Blog

Flexibility Matters When Setting Kubernetes Resource Limits


By Shane Sorbello | Jan 07, 2025

an illustration of 4 silhouettes dancing on a green background

When it comes to allocating CPU and memory resources to workloads in Kubernetes, there’s  broad agreement on the importance of setting request values, but setting resource limits is a contentious topic. The lack of controversy around setting requests is due to general awareness that workloads without a minimum amount of CPU are at risk of pod eviction. The situation is less clear-cut with limits. 

The internet is full of opinions, of course. With a modest amount of searching, you’ll find these three suggestions:

  1. Don’t set limits at all
  2. Always set limits
  3. Always set limits for memory, but not for CPU

If you accept the second or third suggestion, you’ll encounter further division on how to set memory limits, with the prevailing camps being:

  1. Set memory limits equal to requests
  2. Set memory limits greater than requests

So what should you do? The short answer is: It depends. On a variety of factors, including CPU versus memory resources and the nature of your specific applications and use cases. Let’s look at a few scenarios for each resource type to help guide your decision-making about whether and how to set resource limits. 

Considerations for Setting CPU Limits 

The general consensus is to not set CPU limits because workloads with requests set in alignment with expected usage will get the resources they need. As such, the risk of any workload over-consuming resources and starving its neighbors is mitigated. Additionally, CPU limits can lead to unnecessary throttling. This is especially evident in the world of multithreaded applications, where allotted CPU time can be quickly consumed by more than one thread in a container’s process. This also leaves a lot of unused computing power on the table, which is wasted every CPU cycle until the container’s job is done. 

While those are all logical reasons to not set CPU limits, doing so across the board doesn't satisfy all use cases. Consider applications that are I/O bound. For example, ad tech platforms ingest and process millions of requests per second, calling out to multiple external sources and compiling a range of data to determine which ads to display. With all of this activity happening in milliseconds, latency must be minimized to ensure performance is consistent and predictable. As more workloads with different needs are provisioned on the same node, CPU limits help maintain predictable utilization and prevent performance degradation that might occur on highly sensitive workloads due to unexpected bursts from noisy neighbors.

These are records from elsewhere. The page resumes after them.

Estimates, from a fitted model

# ML-estimated maximum zone-centre phonon frequency [cm⁻¹]; ML-estimated bulk modulus [GPa]
Na₀.₂₄₇₅K₀.₀₈₂₅V₂O₅ is 1100 66
P1̄ As₂O₂₁S₆ is 1400 19.0
Al₂Gd₂MgO₇ is 770 179
C2/c Ho₂Rh₃Si₅ is 440 157
Cl₄Cs₂MoO₂ is 920 11.3
F4̄3m Ti₀.₉Hf₀.₁Fe₁.₃₃Sb is 320 136
CaNa₂O₆Si₂ is 1000 71
Eu3Te4 is 140 42.5
NaO₆Si₂Y is 1100 89
R-3m Cs2KInCl6 is 300 17.2
Dy₂O₆W is 860 158
K₃O₈P is 1000 33.7
Br₃KPd is 240 16.6
NbOP is 600 216
Ca₁.₉₆Yb₀.₀₄Si is 280 40.6
Sb₂S₂.₈Se₀.₂ is 330 28.1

# Predictions of a model fitted to DFT (not first-principles results)

## YBiFe2O6 (R3)
ML-r2SCAN meta-GGA results
high-frequency dielectric constant ε∞ (r2SCAN): 6.43

## La3Mn2Sb3O14 (R-3m, No. 166), neutral vacant Sb site (Vac_Sb), Sb-rich growth conditions
ML-r²SCAN+U results
ΔEf: 6.79 eV

## amorphous Ge35In9Sb56
ML-r²SCAN+rVV10 results
remark: a learned potential made the glass
volumetric mass density: 5.97 g cm⁻³

## HfSiO4 (I41/a, No. 88), F-on-O substitution (F_O), under the most favorable growth conditions for the defect
ML-r²SCAN with HSE06 band edges results
remark: further charges may be stable
formation energy ΔEf with the Fermi level at the center of the bandgap: -0.10 eV

## YMoS3 (R-3), (10-17) surface, from the bulk band edges
ML-r²SCAN+rVV10 results
ionization energy: 5.29 eV

## amorphous silicon titanium oxide (Ti/(Si+Ti) = 0.27)
ML-r²SCAN+rVV10 results
remark: a learned potential made the glass
energy of formation ΔEf: -3.04 eV per atom

## Pnma PrScO3(100) on Pnma PbBr2(101), fit 2
ML-r²SCAN+rVV10 with HSE06 band edges results
remark: 4f levels left out
VBO (PrScO3 relative to PbBr2): -0.37 eV

## Hf2Mg7Zn2Pd5 (Fm-3m, No. 225)
ML-r2SCAN meta-GGA results
formation energy per atom: -0.48 eV per atom

## BiLuO3 (R3c, No. 161), neutral vacant Bi site (Vac_Bi), Bi-rich growth conditions
ML-r2SCAN meta-GGA results
ΔEf: 5.75 eV

## Ca3YCoHf6Ti5O28 (P1, No. 1)
ML-r²SCAN and r²SCAN+rVV10 results
static dielectric constant ε0: 34.3

## GaAl7N8 (Cm, No. 8), Ge-on-Al substitution (Ge_Al)
an ML model of the study of a defect (r²SCAN, against HSE06's band edges) results
remark: further charges may be stable
defect formation energy (DFE) with EF at the center of the band gap, under defect-favoring growth conditions: 0.66 eV

## Ca2PdGe2 (P41212, No. 92)
ML-r2SCAN meta-GGA results
estimated band gap: 0.00 eV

Another scenario where setting CPU limits is beneficial is when applications are being developed and tested. Understanding a workload’s resource requirements and performance limitations prepares you to configure the workload for real-world traffic. By setting CPU limits that are equal to CPU requests and allowing a workload to experience CPU throttling when usage tries to burst above those values, a developer can learn roughly how much CPU the workload requires before it faces the real world. 

These are just a few examples of how a blanket policy of not ever setting CPU limits doesn’t always work. But what about setting limits for memory?

Considerations for Setting Memory Limits

While a workload’s compute needs might be stretched out and satisfied over time (since CPU is a compressible resource), we’re not so lucky with memory. Being an incompressible resource, memory can’t be rationed out over time the same way as CPU. A workload either has the memory it needs to operate or it doesn’t. If it doesn’t, you end up with an out-of memory (OOM) kill — or worse, if you’re dealing with a memory leak, which can provoke failure across the entire node. In those scenarios, setting memory limits helps avoid potential outages.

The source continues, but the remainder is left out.